In the case of social conversation, content is the key driver. Brands can initiate conversation, but can’t not manage them neither the language in which those conversations happen.
Take the case of BeingLatino, one of the fastest growing Hispanic social media platforms. Most of their conversations are initiated in English (though some happen in Spanish). Participants respond in both languages, and sometimes the same person switches from one to another. That’s the beauty of our segment. Interesting to note, Spanish is mostly used when conversations become more emotional and passionate about subjects like identity, immigration, discrimination, etc.

5. The more specific & relevant your social conversation, the more engaging it becomes #latinvisionCEOsummit
The same way some clients believe that their General Market ad campaign is relevant to target Bicultural Hispanics; they don’t see why they should have a different approach on social media.

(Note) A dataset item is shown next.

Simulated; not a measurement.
{"formula": "LiF", "space_group": "Fm-3m", "property": "formation and cohesive energy", "units": {"formation energy": "eV per atom", "cohesive energy": "eV per atom"}, "notes": ["A measured enthalpy of formation is usually for about 298 K, and from the elements in their standard states. It includes zero-point motion and the heat that the compound and its elements take up from 0 K, which a calculated formation energy leaves out.", "A measured cohesive energy includes spin–orbit coupling, which usually lowers it, and which matters only with heavier elements. Zero-point motion, which a calculated one leaves out, lowers it too, unless that has been taken out.", "The measured volume is a single paper's, mostly at room temperature, and other papers' can differ from it by 1 or 2%.", "The starting structure is a measured one from the Crystallography Open Database, with 2 atoms in the primitive cell.", "A method without structure_from relaxed the crystal itself. Its time sums all of its runs on this crystal, with any search of magnetic orders. A method with structure_from starts from that ground state, whose runs its time leaves out, and so does one with relaxed_again_from, which then relaxes the crystal by its own method. Runs on elements and free atoms, which many crystals share, are mostly left out too. Machines differ, so like runs' times can differ severalfold. K-points are counted before symmetry."], "measured": [{"quantity": "enthalpy of formation", "value": -3.197, "conditions": "at room temperature, taken here to be of the form with space group Fm-3m", "source": "quoted by Friedrich et al., arXiv:1811.08952, 2018"}, {"quantity": "cohesive energy", "value": 4.46, "conditions": "with the zero-point energy taken out", "source": "quoted by Goldzak et al., arXiv:2208.04865, 2022"}], "calculated": {"learned potentials": [{"method": "MACE-MPA-0 (a learned potential that was trained on PBE), at its own relaxed structure and not DFT's", "program": "UPET 0.3.1; MACE 0.3.16; ASE 3.30", "values": {"formation energy": -2.937}, "minus_measured": {"formation energy": 0.26}, "vCPU_hours": 0.55, "longest_run": "The learned potentials MACE-MPA-0, PET-MAD, PET-OMat and PET-OMATPES, relaxation in each (32 atoms): 2.7 min on 4 vCPUs (AMD EPYC)", "time_is_shared_with": ["PET-MAD", "PET-OMATPES", "PET-OMat"]}, {"method": "PET-MAD (a learned potential that was trained on r²SCAN), at its own relaxed structure and not DFT's", "program": "UPET 0.3.1; MACE 0.3.16; ASE 3.30", "values": {"formation energy": -3.181}, "minus_measured": {"formation energy": 0.016}, "vCPU_hours": 0.55, "longest_run": "The learned potentials MACE-MPA-0, PET-MAD, PET-OMat and PET-OMATPES, relaxation in each (32 atoms): 2.7 min on 4 vCPUs (AMD EPYC)", "time_is_shared_with": ["PET-OMATPES", "PET-OMat", "MACE-MPA-0"]}, {"method": "PET-OMat (a learned potential that was trained on PBE), at its own relaxed structure and not DFT's", "program": "UPET 0.3.1; MACE 0.3.16; ASE 3.30", "values": {"formation energy": -2.958}, "minus_measured": {"formation energy": 0.239}, "vCPU_hours": 0.55, "longest_run": "The learned potentials MACE-MPA-0, PET-MAD, PET-OMat and PET-OMATPES, relaxation in each (32 atoms): 2.7 min on 4 vCPUs (AMD EPYC)", "time_is_shared_with": ["PET-MAD", "PET-OMATPES", "MACE-MPA-0"]}, {"method": "PET-OMATPES (a learned potential that was trained on r²SCAN), at its own relaxed structure and not DFT's", "program": "UPET 0.3.1; MACE 0.3.16; ASE 3.30", "values": {"formation energy": -3.218}, "minus_measured": {"formation energy": -0.021}, "vCPU_hours": 0.55, "longest_run": "The learned potentials MACE-MPA-0, PET-MAD, PET-OMat and PET-OMATPES, relaxation in each (32 atoms): 2.7 min on 4 vCPUs (AMD EPYC)", "time_is_shared_with": ["PET-MAD", "PET-OMat", "MACE-MPA-0"]}], "the local density approximation": [{"method": "LDA", "program": "our DFT code", "notes": ["Its PAW files were made for PBE, and in tests two programs' LDA formation energies typically differed by 0.01 eV per atom, and by 0.02 in oxides."], "values": {"formation energy": -3.18}, "minus_measured": {"formation energy": 0.017}, "volume_above_measured_percent": -8.6, "vCPU_hours": 0.0067, "longest_run": "Our DFT code, LDA single point (2 atoms, 8×8×8 k-mesh, spin-polarised): 2 s on 4 vCPUs (Intel Xeon)"}], "GGAs": [{"method": "BLYP", "program": "our DFT code", "values": {"formation energy": -3.101}, "minus_measured": {"formation energy": 0.096}, "volume_above_measured_percent": 4.2, "vCPU_hours": 0.0089, "longest_run": "Our DFT code, BLYP relaxation (2 atoms, 8×8×8 k-mesh, 5 steps): 3 s on 4 vCPUs (Intel Xeon)"}, {"method": "PBE", "program": "VASP 6.6.1", "values": {"formation energy": -2.946}, "minus_measured": {"formation energy": 0.251}, "volume_above_measured_percent": 2.9}, {"method": "PBE", "program": "our DFT code", "values": {"formation energy": -2.944}, "minus_measured": {"formation energy": 0.253}, "volume_above_measured_percent": 3.0, "vCPU_hours": 0.014, "longest_run": "Our DFT code, PBE relaxation (2 atoms, 8×8×8 k-mesh, 5 steps): 4 s on 4 vCPUs (Intel Xeon)"}, {"method": "PBEsol", "program": "our DFT code", "values": {"formation energy": -2.956}, "minus_measured": {"formation energy": 0.241}, "volume_above_measured_percent": -1.5, "vCPU_hours": 0.0089, "longest_run": "Our DFT code, PBEsol single point (2 atoms, 8×8×8 k-mesh, spin-polarised): 3 s on 4 vCPUs (Intel Xeon)"}, {"method": "PBEsol", "program": "VASP 6.6.1", "values": {"formation energy": -2.959}, "minus_measured": {"formation energy": 0.238}, "volume_above_measured_percent": -1.5}, {"method": "revPBE", "program": "our DFT code", "values": {"formation energy": -2.833}, "minus_measured": {"formation energy": 0.364}, "volume_above_measured_percent": 8.9, "vCPU_hours": 0.0078, "longest_run": "Our DFT code, revPBE relaxation (2 atoms, 8×8×8 k-mesh, 5 steps): 3 s on 4 vCPUs (Intel Xeon)"}, {"method": "RPBE", "program": "our DFT code", "values": {"formation energy": -2.837}, "minus_measured": {"formation energy": 0.36}, "volume_above_measured_percent": 10.0, "vCPU_hours": 0.0078, "longest_run": "Our DFT code, RPBE relaxation (2 atoms, 8×8×8 k-mesh, 5 steps): 3 s on 4 vCPUs (Intel Xeon)"}], "GGAs with dispersion forces": [{"method": "BEEF-vdW", "program": "VASP 6.6.1", "values": {"formation energy": -3.071}, "minus_measured": {"formation energy": 0.126}, "volume_above_measured_percent": 4.5}, {"method": "optB86b-vdW", "program": "VASP 6.6.1", "values": {"formation energy": -3.085}, "minus_measured": {"formation energy": 0.112}, "volume_above_measured_percent": 0.1}, {"method": "optB88-vdW", "program": "VASP 6.6.1", "values": {"formation energy": -3.171}, "minus_measured": {"formation energy": 0.026}, "volume_above_measured_percent": -0.2}, {"method": "PBE+D3", "program": "our DFT code", "values": {"formation energy": -3.031}, "minus_measured": {"formation energy": 0.166}, "volume_above_measured_percent": -2.1, "vCPU_hours": 0.021, "longest_run": "Our DFT code, PBE+D3 relaxation (2 atoms, 8×8×8 k-mesh, 4 steps): 6 s on 4 vCPUs (Intel Xeon)"}, {"method": "rev-vdW-DF2", "program": "VASP 6.6.1", "values": {"formation energy": -3.077}, "minus_measured": {"formation energy": 0.12}, "volume_above_measured_percent": 0.4}, {"method": "revPBE+D3", "program": "our DFT code", "values": {"formation energy": -2.997}, "minus_measured": {"formation energy": 0.2}, "volume_above_measured_percent": -1.8, "vCPU_hours": 0.0089, "longest_run": "Our DFT code, revPBE+D3 single point (2 atoms, 8×8×8 k-mesh, spin-polarised): 2 s on 4 vCPUs (Intel Xeon)"}, {"method": "rVV10", "program": "VASP 6.6.1", "values": {"formation energy": -3.114}, "minus_measured": {"formation energy": 0.083}, "volume_above_measured_percent": 0.3}, {"method": "vdW-DF-cx", "program": "VASP 6.6.1", "values": {"formation energy": -3.011}, "minus_measured": {"formation energy": 0.186}, "volume_above_measured_percent": 1.6}, {"method": "vdW-DF2", "program": "VASP 6.6.1", "values": {"formation energy": -3.275}, "minus_measured": {"formation energy": -0.078}, "volume_above_measured_percent": 3.5}, {"method": "vdW-DF3-opt2", "program": "VASP 6.6.1", "values": {"formation energy": -3.104}, "minus_measured": {"formation energy": 0.093}, "volume_above_measured_percent": -1.0}, {"method": "BEEF-vdW, with its ensemble's spread", "program": "VASP 6.6.1", "relaxed_again_from": "r²SCAN", "uncertainty_of_the_calculation": {"formation energy": 0.24}, "values": {"formation energy": -3.071}, "minus_measured": {"formation energy": 0.126}}], "meta-GGAs": [{"method": "LAK", "program": "VASP 6.6.1", "values": {"formation energy": -3.246}, "minus_measured": {"formation energy": -0.049}, "volume_above_measured_percent": -2.4}, {"method": "MS2", "program": "VASP 6.6.1", "values": {"formation energy": -2.946}, "minus_measured": {"formation energy": 0.251}, "volume_above_measured_percent": -3.0}, {"method": "r²SCAN", "program": "our DFT code", "values": {"formation energy": -3.171, "cohesive energy": 4.4}, "minus_measured": {"formation energy": 0.026, "cohesive energy": -0.06}, "volume_above_measured_percent": -2.8, "vCPU_hours": 0.0067, "longest_run": "Our DFT code, r²SCAN relaxation (2 atoms, 8×8×8 k-mesh, 4 steps): 2 s on 4 vCPUs (Intel Xeon)"}, {"method": "r²SCAN", "program": "VASP 6.6.1", "values": {"formation energy": -3.184, "cohesive energy": 4.39}, "minus_measured": {"formation energy": 0.013, "cohesive energy": -0.07}, "volume_above_measured_percent": -2.8}, {"method": "r²SCAN", "program": "ABINIT 10.8.3", "notes": ["With this program's PAW files, the formation energies of some oxides, nitrides and fluorides lay 0.04 to 0.07 eV per atom from another program's in tests."], "values": {"formation energy": -3.168}, "minus_measured": {"formation energy": 0.029}, "volume_above_measured_percent": -2.0}, {"method": "r²SCAN+D3", "program": "our DFT code", "values": {"formation energy": -3.219}, "minus_measured": {"formation energy": -0.022}, "volume_above_measured_percent": -5.0, "vCPU_hours": 0.014, "longest_run": "Our DFT code, r²SCAN+D3 relaxation (2 atoms, 8×8×8 k-mesh, 5 steps): 4 s on 4 vCPUs (Intel Xeon)"}, {"method": "r²SCAN+D4", "program": "our DFT code", "values": {"formation energy": -3.194}, "minus_measured": {"formation energy": 0.003}, "volume_above_measured_percent": -3.5, "vCPU_hours": 0.012, "longest_run": "Our DFT code, r²SCAN+D4 relaxation (2 atoms, 8×8×8 k-mesh, 5 steps): 5 s on 4 vCPUs (Intel Xeon)"}, {"method": "r²SCAN+rVV10", "program": "our DFT code", "values": {"formation energy": -3.201, "cohesive energy": 4.46}, "minus_measured": {"formation energy": -0.004, "cohesive energy": 0.0}, "volume_above_measured_percent": -4.0, "vCPU_hours": 0.016, "longest_run": "Our DFT code, r²SCAN+rVV10 relaxation (2 atoms, 8×8×8 k-mesh, 5 steps): 5 s on 4 vCPUs (Intel Xeon)"}, {"method": "SCAN", "program": "VASP 6.6.1", "values": {"formation energy": -3.206}, "minus_measured": {"formation energy": -0.009}, "volume_above_measured_percent": -3.1}], "hybrid functionals": [{"method": "B3LYP", "program": "our DFT code", "values": {"formation energy": -3.232}, "minus_measured": {"formation energy": -0.035}, "volume_above_measured_percent": -0.4, "vCPU_hours": 0.047, "longest_run": "Our DFT code, B3LYP single point with band energies (2 atoms, 7×7×7 k-mesh, bands at 1 k-point): 5 s on 16 vCPUs (Intel Xeon)"}, {"method": "HSE06", "program": "our DFT code", "values": {"formation energy": -3.064}, "minus_measured": {"formation energy": 0.133}, "volume_above_measured_percent": -1.3, "vCPU_hours": 0.037, "longest_run": "Our DFT code, r²SCAN single point with band energies (2 atoms, 8×8×8 k-mesh, bands at 132 k-points): 4 s on 4 vCPUs (Intel Xeon)"}, {"method": "HSE06", "program": "VASP 6.6.1", "values": {"formation energy": -3.063}, "minus_measured": {"formation energy": 0.134}, "volume_above_measured_percent": -1.3}, {"method": "HSE06+D3", "program": "our DFT code", "values": {"formation energy": -3.162}, "minus_measured": {"formation energy": 0.035}, "volume_above_measured_percent": -6.7, "vCPU_hours": 0.15, "longest_run": "Our DFT code, HSE06 single point with band energies (2 atoms, 7×7×7 k-mesh, bands at 1 k-point): 27 s on 16 vCPUs (Intel Xeon)"}, {"method": "HSEsol", "program": "our DFT code", "values": {"formation energy": -3.09}, "minus_measured": {"formation energy": 0.107}, "volume_above_measured_percent": -4.7, "vCPU_hours": 0.062, "longest_run": "Our DFT code, HSEsol single point with band energies (2 atoms, 7×7×7 k-mesh, bands at 1 k-point): 9 s on 16 vCPUs (Intel Xeon)"}, {"method": "PBE0", "program": "our DFT code", "values": {"formation energy": -3.074}, "minus_measured": {"formation energy": 0.123}, "volume_above_measured_percent": -1.4, "vCPU_hours": 0.057, "longest_run": "Our DFT code, PBE0 single point with band energies (2 atoms, 7×7×7 k-mesh, bands at 1 k-point): 6 s on 16 vCPUs (Intel Xeon)"}, {"method": "r²SCAN0", "program": "our DFT code", "values": {"formation energy": -3.247}, "minus_measured": {"formation energy": -0.05}, "volume_above_measured_percent": -5.2, "vCPU_hours": 0.12, "longest_run": "Our DFT code, r²SCAN0 relaxation (2 atoms, 6×6×6 k-mesh, 4 steps): 16 s on 16 vCPUs (Intel Xeon)"}, {"method": "r²SCANh", "program": "our DFT code", "values": {"formation energy": -3.203}, "minus_measured": {"formation energy": -0.006}, "volume_above_measured_percent": -3.7, "vCPU_hours": 0.038, "longest_run": "Our DFT code, r²SCANh relaxation (2 atoms, 6×6×6 k-mesh, 4 steps): 4 s on 16 vCPUs (Intel Xeon)"}], "the RPA": [{"method": "RPA", "program": "VASP 6.6.1", "structure_from": "r²SCAN", "uncertainty_of_the_calculation": {"formation energy": 0.03, "cohesive energy": 0.05}, "notes": ["The RPA's orbitals, r²SCAN's and not PBEsol's, were chosen here partly because they matched measured energies and volumes slightly better, in tests that may have included this crystal."], "values": {"formation energy": -3.16, "cohesive energy": 4.24}, "minus_measured": {"formation energy": 0.04, "cohesive energy": -0.22}}], "quantum Monte Carlo and coupled clusters": [{"method": "AFQMC", "program": "Our DFT code; VASP 6.6.1", "structure_from": "r²SCAN", "uncertainty_of_the_calculation": {"cohesive energy": 0.06}, "notes": ["Our DFT code calculated the energy by auxiliary-field quantum Monte Carlo (AFQMC) for the structure that r²SCAN relaxed, in a supercell of 8 atoms at one k-point, with a basis made from PBEsol's orbitals. VASP carried it to the infinite crystal by the random-phase approximation (RPA) on Hartree–Fock orbitals."], "values": {"cohesive energy": 4.45}, "minus_measured": {"cohesive energy": -0.01}}, {"method": "diffusion Monte Carlo", "program": "QMCPACK 4.4.0; Quantum ESPRESSO 7.5", "structure_from": "r²SCAN", "uncertainty_of_the_calculation": {"cohesive energy": 0.07}, "values": {"cohesive energy": 4.44}, "minus_measured": {"cohesive energy": -0.02}}]}, "without_a_value": [{"methods": ["AM05 in VASP"], "why": "It ran, and gave no value of this that we count. Its report says: Elemental F couldn't be calculated in AM05, so there is no formation energy."}, {"methods": ["revTPSS in VASP"], "why": "Our set-up doesn't run it."}, {"methods": ["r²SCAN-L in VASP"], "why": "Our set-up doesn't run it."}, {"methods": ["OFR2 in VASP"], "why": "Our set-up doesn't run it."}]}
0.6250; 0.3672 0.3554 0.3743; 0.3857 0.3556 0.1240; 0.4329 0.0892 0.8189; 0.3147 0.0890 0.5687; 0.4333 0.0897 0.3189; 0.3120 0.0900 0.0680; 0.1162 0.8913 0.8743; 0.1322 0.8950 0.6248; 0.1172 0.8956 0.3758; 0.1324 0.8939 0.1265; 0.1847 0.6592 0.8188; 0.0670 0.6606 0.5695; 0.1846 0.6607 0.3190; 0.0663 0.6579 0.0701; 0.1195 0.3945 0.8763; 0.1334 0.3949 0.6262; 0.1170 0.3973 0.3768; 0.1345 0.3865 0.1258; 0.1828 0.1603 0.8231; 0.0664 0.1612 0.5672; 0.1828 0.1623 0.3155", "F": "0.6853 0.6575 0.8179; 0.0640 0.1585 0.0678"}}, "run_times": ["one phase's search with PET-MAD, and its r²SCAN+rVV10 relaxations in our DFT code, 6 runs (96 atoms): 526 to 3,229 s each on 8 vCPUs (AMD EPYC).", "r²SCAN+rVV10 relaxations and responses to fields and strains, for 3 phases, in our DFT code (96 atoms): 3,103 s on 16 vCPUs (AMD EPYC).", "the phases relaxed again in r²SCAN, in our DFT code, with steps from PET-MAD (96 atoms): 144 s on 8 vCPUs (AMD EPYC).", "r²SCAN relaxations and responses to fields and strains, for 3 phases, in our DFT code (96 atoms): 1,406 s on 16 vCPUs (AMD EPYC).", "the phases relaxed again in PBEsol, in our DFT code, with steps from PET-MAD (96 atoms): 131 s on 8 vCPUs (AMD EPYC).", "PBEsol relaxations and responses to fields and strains, for 3 phases, in our DFT code (96 atoms): 2,272 s on 16 vCPUs (AMD EPYC).", "the phases relaxed again in LDA, in our DFT code, with steps from PET-MAD (96 atoms): 129 s on 8 vCPUs (AMD EPYC).", "LDA relaxations and responses to fields and strains, for 3 phases, in our DFT code (96 atoms): 1,907 s on 16 vCPUs (AMD EPYC).", "HSE06 relaxations and responses to fields and strains, for 3 phases, in our DFT code (96 atoms): 451 s on one H200."]}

The reality is that if you want to engage your audience, you better create a conversation that is relevant and taps into their passions and interests. And football (soccer), food and family shouldn’t be the only way. Social Media allows brands to engage in deeper and more relevant conversations. Let’s say you want to target moms (if you can get the mom, you can get the home). 36% of all Hispanic moms are single moms. They have different realities and issues: raising kids without a father, working and making money while taking care of their children, etc. A brand that can provide tools, advice, help those mother network to discuss their issues and solutions, will certainly build some preference among those moms. BTW, there are lots of single moms that are influential bloggers such as Latina on a mission .
That’s being relevant, that’s why doing specific social media strategies is a must.